Twenty years ago, I went to learn in Eretz Yisrael and I had the zechus to learn be-chevrusa with this very special rosh yeshiva at 6:30 in the morning. I had to get up at six to be ready for the seder and just about every day he would ask me, "What time did you go to sleep last night?" If I would say any time past midnight, he would say, "You are causing me to end this seder; a person cannot learn be-iyun on less than six hours of sleep." I saw from there a caring and total dedication to his talmidim and their well being.

His life was defined by his talmidim -- the end of the above verses (Deut. 4:9-10) directs us to learn and to teach. R. Chait's son, R. Baruch Chait, said at the funeral: "He had no need for money or anything material; all he needed was a talmid and a [statement of] Chazal."

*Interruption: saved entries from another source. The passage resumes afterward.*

(La2O3)0.66(Al2O3)0.34 glass was studied in ML-r2SCAN+rVV10 (remark: a learned potential made the glass), where its ΔEf equals -3.57 eV atom⁻¹.

A (100)-oriented surface of AlBiAs (P2_13) was studied in ML-DFT-r2SCAN, where its meta-GGA (r2SCAN) adsorption energy for *H equals -0.11 eV.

Output of a DFT surrogate for known or invented materials

formula; symmetry; system; functional; surface formation energy [J/m^2]
GaAsSe; Pbam, no. 55; (010)-oriented surface; ML-r2SCAN+rVV10; 0.2
Li5AgS3; C2/c, no. 15; (100)-oriented surface; ML-r2SCAN+rVV10; 0.6
K2RuO4; Pnma; (101) surface; ML-r2SCAN; 0.3
LuScS3; Pnma, no. 62; (011)-oriented surface; ML-r2SCAN; 0.8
Crystal & Symmetry & Functional & Shear modulus [GPa] \\
\hline
Sc5Zn5Pt9 & R-3 & ML-DFT (r2SCAN) & 46 \\
Li₂AuSiO₄ & C2/c, #15 & ML-DFT (r2SCAN) & 39 \\
BaV₈O₁₆ & P1̄, #2 & ML-DFT (r2SCAN) & 69 \\
Hg₃BeS₄ & P1, #1 & ML-r2SCAN+rVV10 & 22 \\
Hf₄InGaCo₆Ir₆ & Fm3̄m, #225 & ML-DFT (r2SCAN) & 90 \\
Ba₃La₃Mg₄Zn₂Ga₂Ag₈ & P4/mmm, #123 & ML-DFT (PBEsol) & 16 \\
Ca₆Si₂NH & P2₁/c, #14 & ML-r2SCAN+rVV10 & 37 \\
Y2Pd12Ge7 & Pnma & ML-r2SCAN+rVV10 & 44 \\
Mn₃Al₈Cu₅Pd & Pmmm, #47 & ML-DFT (r2SCAN) & 66 \\
ordered SrTe₀.₂Se₀.₈ & I4/m, #87 & ML-r2SCAN+rVV10 & 29 \\
Ba₈Pd₂As & P1̄, #2 & ML-r2SCAN+rVV10 & 5 \\
Cu₂ZrZn₃ & Pmc2₁, #26 & ML-DFT (r2SCAN) & 49 \\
TiMoIrAl [F-43m]
functional: ML-r2SCAN meta-GGA
estimated E_g (with SOC): 0.01 eV

DyAsS3 [R-3, No. 148]
functional: ML-r2SCAN+rVV10
remark: 4f moments left out
magnetic moment: 0.000 Bohr magnetons per atom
- Ca3Mn2Nb4O14 (C2/c): ML-r2SCAN+U (remark: without LO-TO splitting) highest optical phonon frequency at Γ 779 cm-1
- HfSiS4 (C2/m): ML-r2SCAN (remark: without LO-TO splitting) highest optical phonon frequency at Γ 545 cm-1
- Ca14H14CdN4S2 (P2_1/c): ML-r2SCAN+rVV10 (remark: without LO-TO splitting) highest optical phonon frequency at Γ 1310 cm-1
- Y3ZrAl12 (P-42_1m): ML-r2SCAN (remark: without LO-TO splitting) highest optical phonon frequency at Γ 354 cm-1
- Cs8Na4Bi3Sb9 (P-1): ML-r2SCAN+rVV10 (remark: without LO-TO splitting) highest optical phonon frequency at Γ 210 cm-1
- BiSc2AsO8 (Cmmm): ML-r2SCAN (remark: without LO-TO splitting) highest optical phonon frequency at Γ 757 cm-1
- BaZnSiO4 (barium zinc orthosilicate) (P6_3): ML-r2SCAN+U (remark: without LO-TO splitting) highest optical phonon frequency at Γ 989 cm-1
- Ga6MoO12 (R-3): ML-r2SCAN (remark: without LO-TO splitting) highest optical phonon frequency at Γ 843 cm-1
- K3La(BO3)2 (Pnnm): ML-r2SCAN (remark: without LO-TO splitting) highest optical phonon frequency at Γ 1323 cm-1
- Zr2TiInO (P4/mmm): ML-r2SCAN (remark: without LO-TO splitting) highest optical phonon frequency at Γ 456 cm-1
- AgCdInSiP2S2 (P-42_1m): ML-r2SCAN (remark: without LO-TO splitting) highest optical phonon frequency at Γ 485 cm-1
- GaNiO3 (P2_1/c): ML-r2SCAN+U (remark: without LO-TO splitting) highest optical phonon frequency at Γ 683 cm-1
- Sr3Zr2O7 (I4/mmm): ML-r2SCANh (remark: without LO-TO splitting) highest optical phonon frequency at Γ 726 cm-1
- Ag3PdLa3O8 (C2/m): ML-r2SCAN (remark: without LO-TO splitting) highest optical phonon frequency at Γ 588 cm-1
- Cs2Bi2Ga2O7 (P-3m1): ML-r2SCAN (remark: without LO-TO splitting) highest optical phonon frequency at Γ 828 cm-1
- Li8Al4Ta3NbO20 (P2_1/m): ML-r2SCAN (remark: without LO-TO splitting) highest optical phonon frequency at Γ 907 cm-1
- MnAs2F12 (P-1): ML-PBEsol+U (remark: without LO-TO splitting) highest optical phonon frequency at Γ 737 cm-1
- AuSbSe (Cm): ML-r2SCAN+rVV10 (remark: without LO-TO splitting) highest optical phonon frequency at Γ 185 cm-1
- SiNb3Te6 (P6_3/mcm): ML-r2SCAN (remark: without LO-TO splitting) highest optical phonon frequency at Γ 296 cm-1
- Ra4CuP (P4/mcc): ML-r2SCAN (remark: without LO-TO splitting) highest optical phonon frequency at Γ 167 cm-1
- MgSeO4 (magnesium selenate) (Cmcm): ML-r2SCAN+U (remark: without LO-TO splitting) highest optical phonon frequency at Γ 957 cm-1
- SrZr4Ge8 (C2/m): ML-r2SCAN (remark: without LO-TO splitting) highest optical phonon frequency at Γ 253 cm-1
- HoZrNbO6 (P2_1/c): ML-PBE0 (remark: without LO-TO splitting) highest optical phonon frequency at Γ 822 cm-1
- NaGaTeS (Cc): ML-r2SCAN+rVV10 (remark: without LO-TO splitting) highest optical phonon frequency at Γ 353 cm-1
- CuBC4N4 (copper(I) tetracyanoborate) (P-43m): ML-r2SCAN (remark: without LO-TO splitting) highest optical phonon frequency at Γ 2392 cm-1
- KRb3Fe2O6 (P-1): ML-r2SCAN+U (remark: without LO-TO splitting) highest optical phonon frequency at Γ 748 cm-1
- La3CuSnSe7 (P63): ML-r2SCAN (remark: without LO-TO splitting) highest optical phonon frequency at Γ 262 cm-1
- Na2Pt3Se4 (Fmmm): ML-r2SCAN+rVV10 (remark: without LO-TO splitting) highest optical phonon frequency at Γ 248 cm-1
- Zr3TiBa4O12 (R3m): ML-HSE06 (remark: without LO-TO splitting) highest optical phonon frequency at Γ 807 cm-1
- TiMn2Nb2GeO12 (P-31m): ML-r2SCAN+U+rVV10 (remark: without LO-TO splitting) highest optical phonon frequency at Γ 785 cm-1
- SbS (P-6m2): ML-r2SCAN (remark: without LO-TO splitting) highest optical phonon frequency at Γ 274 cm-1
- TiV10Si10 (P1): ML-r2SCAN (remark: without LO-TO splitting) highest optical phonon frequency at Γ 488 cm-1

Estimates, from a fitted model

For each compound: ML-estimated forbidden gap [eV]; ML-estimated static dielectric constant; ML-estimated atomic volume Ω [Å³]; ML-estimated elastic modulus [GPa]
P2S5 is 3.08 6.1 25 21.1
Ba3CaTiO6 is 3.70 20.3 16.4 129
Ca0.35Mg2.65SbN is 1.12 20.3 17.6 136
Ca5Sc3O9F is 5.72 18.3 13.0 175
Sn0.9Co0.1S2 is 1.81 14.1 22 54
Al0.64In0.1287Ge0.0013Ga0.23N is 4.16 10.0 11.3 268
Nd3Cr3WSe11 is 0.58 19.7 22 92
Tl1.8Cu0.2SnAs2S6 is 1.55 26.1 25 31.2
Cs2Ni2PdBr2Cl6 is 1.87 5.6 27 20.4
GaOF is 6.11 9.3 10.8 181
Sr3CuGaO6 is 1.84 11.9 13.7 139
NdMgCuS3 is 2.26 16.2 19.6 93
Cd0.5In2.22Ga0.03Ag0.25Te4 is 0.77 13.5 34 36.0
Mg0.58Fe0.42GeO3 is 2.96 9.0 11.1 151
CsYHgS3 is 3.17 13.4 28 46.5
BaYAgTe2Se [Cmcm] is 1.59 14.9 30 59
BN0.96As0.04 [P6_3mc] is 5.35 6.7 7.3 531
CrC2O6 [C2/c] is 2.68 6.3 11.7 62
Li3Ta0.96Nb0.04O4 is 4.71 16.0 9.4 151
Lu0.99Ce0.01PO4 is 8.74 8.2 11.5 185
Sb2Te1.76S1.24 is 0.53 177 29 44.2
SnSiSe3 is 1.87 15.8 26 32.7
Ga0.7Sb1.3Se0.03 is 0.62 23.6 28 68
K0.9Tl0.1AsSe2 is 1.80 14.1 30 22.4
Learned estimates of DFT results for known or invented materials (not calculations).

| formula | space group | system | theory | remark | result |
|---|---|---|---|---|---|
| β-Ga0.5Al1.5O3/β-Ga1.25Al0.75O3 heterojunction grown on β-Al0.75In0.25GaO3(010) | - | - | an ML model of a dielectric-dependent hybrid+SOC | this method failed a lab check | hole barrier from β-Al1.5Ga0.5O3 into β-Al0.75Ga1.25O3 -0.2 eV |
| YHf3Ti4SbO18 | #149 | - | ML-PBE0 | - | electronic dielectric constant 4.4 |
| a-Zr0.9Ta0.1O1.49N0.37 gate dielectric on 4H-SiC | - | - | ML-r²SCAN with hybrid band edges | a learned potential made the glass; this method failed a lab check | conduction band offset (CBO, Zr0.9Ta0.1O1.49N0.37 relative to 4H-SiC) -0.2 eV |
| Fm-3m LiI(110) on Pmmm KAuO2(011) | - | - | ML-r²SCAN+rVV10 with HSE06 band edges | - | hole barrier from LiI into KAuO2 0.5 eV |
| Ba3FeP3 | #2 | - | ML-r2SCAN meta-GGA | - | predicted energy band gap 0.4 eV |
| CsDySn2Te5 | Pnma | temperature: 300 | ML-r2SCAN meta-GGA | - | isotropic average of the lattice thermal conductivity tensor at room temperature without isotopic disorder (phonon Boltzmann equation, r2SCAN meta-GGA) 0.4 W/(m K) |
| HfVMn3P5 | #148 | - | ML-r²SCAN+rVV10 | - | ΔH_f -0.8 eV atom⁻¹ |
| Ni15SbSi8O32 | Cm | - | ML-r²SCAN+U | - | K_0 184 GPa |
| a-Tm0.7Ca0.3O1.35 gate dielectric on 3C-SiC | - | - | ML-r²SCAN with hybrid band edges | a learned potential made the glass; this method failed a lab check; 4f levels left out | conduction band offset (CBO, Tm0.7Ca0.3O1.35 relative to 3C-SiC) 2.7 eV |
| WMoSe3S | #156 | - | ML-HSE06+D3 | - | ΔH_f -0.7 eV atom⁻¹ |
| amorphous Si27Cu32C25H16 at 1.885 g/cm³ | - | - | ML-r²SCAN+rVV10 | a learned potential made the glass | E_form 0.3 eV atom⁻¹ |
| ordered Ba0.2Ca0.8Te | #12 | (111) slab | ML-r²SCAN+rVV10 | - | γ_surf 0.5 J/m² |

He perfected the style of the Alter of Slabodka's mussar shmuessen, which he learned directly from his rebbe, R. Dovid Leibowitz, who was himself a close talmid of the Alter. He used to tell us, "Not a day goes by that I don't think of rebbe."

He didn't start out as a rosh yeshiva, though. He grew up in Philadelphia and attended public elementary and high school. A rebbe came from Yerushalayim when he -- R. Chait -- was thirteen and gave a shi'ur on Gemara. This was the first shi'ur he ever attended and he followed all of the steps, asking questions about practical halachah all along. The rebbe answered each question with, "Mutar" (permissible) or "Assur" (prohibited). At the end of the shi'ur, the rebbe asked if there are any questions, and the thirteen year old R. Chait aske, "What do mutar and assur mean?" He knew so little!

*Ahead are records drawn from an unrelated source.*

C$_7$H$_8$N$_4$S (#4) by ML-r2SCAN+rVV10 → bulk modulus K 12.9 GPa
In(101) on top of C49-type HfSi$_2$(111) by ML-r2SCAN+rVV10 (remark: this method failed a lab check) → work of separation 1.32 J/m2
crystalline Tc$_3$Al gate on a-HfSiO$_4$, with 7 O/nm² at the interface by ML-r2SCAN (remark: a learned potential made the glass; this method failed a lab check) → metal gate effective work function 5.01 eV
strontium indium nickel antimonide (Sr$_2$In$_3$Ni$_{20}$Sb$_7$) (#12) by ML-r2SCAN → bulk modulus K 119 GPa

Properties predicted by machine learning for materials that may not exist (not first-principles results).

MnFeNi4As3C3 in C2/m / ML-DFT-PBEsol / bulk modulus K: 184 GPa
a-SiO2-MgO-Al2O3-Ta2O5 (36.6 mol% MgO, 13.4 mol% Al2O3 and 8.5 mol% Ta2O5, balance SiO2) / ML-DFT-r2SCAN (remark: a learned potential made the glass) / formation energy: -2.98 eV atom⁻¹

Learned estimates of DFT results (not simulated directly):

When a (1-20)-oriented surface of GaMg2Sr2 in P-1, No. 2 is calculated with ML-DFT-r2SCAN, the surface energy is 0.60 J/m².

He went to New York and was a talmid in RIETS and Yeshiva College (now YU) from 1936-1938. He felt that there was too much emphasis on secular studies so he left to R. Dovid Leibowitz's at-the-time new yeshiva, Chafetz Chaim. He studied under Reb Dovid until the latter's death in 1941. R. Chait eventually married and was one of the four founding members of the Chafetz Chaim kollel. He always pointed out that this kollel predated Lakewood. The yeshiva had no money. He told me that, despite this, he could not remember ever having any shalom bayis issues. He said that if you learn mussar, it makes you a mensch and you will not have such problems.

At the time he was in it, the kollel did not provide any stipends. R. Chait lived on essentially nothing. After a few years he became a rav and a maggid shi'ur in YU. He was an incredible speaker and had a fabulous smile. One of our congregants who remembers R. Chait from years ago said that he was so good looking he could have been a movie star. Just looking at him made people feel better.

His whole life was dedicated to helping people and trying to fix sinas chinam. He was dedicated to Klal Yisrael. He had so many talmidim and he was constantly busy trying to help them. One time I needed to speak with him about an important matter and he made an appointment with me for 1 am. I came to him and he was fully alert to help me with my dilemma. Years later, I got back to him and let him know how things had turned out with the situation. He was so grateful to see how his advice had worked out.

R. Chait emphasized hakaras ha-tov to Hashem. He made the world in color even though He could have made it in black and white. He it just for man's pleasure. R. Chait had an incredible ability to describe things. He gave examples that made his point come alive. I remember that he once described the pleasure of this world as a cold glass of milk and a bowl of cherries on a hot day.

He loved learning step-by-step through Tosafos to show how to read between the lines. He emphasized that the main point of a rebbe and a rav is to give over a Torah-based hashkafah. More important than shi'urim are the basics of a Torah lifestyle! This was taught through mussar. As it says in the verse we are discussing: "You should learn in order to fear" (Deut. 4:10).

He was a true ba'al mussar with impeccable gentlemanly midos. He had incredible modesty. He had a neatly trimmed beard and would wear blue or brown suits with sunglasses so that he would not look like a rosh yeshiva in the street. He would tell us how people would push him out of the way to get onto the bus.

This is what I remember from my year with him -- my kabbalas ha-Torah from him. I treasure the memories and hope to have incorporated some of them into my personality -- yehi zichro baruch.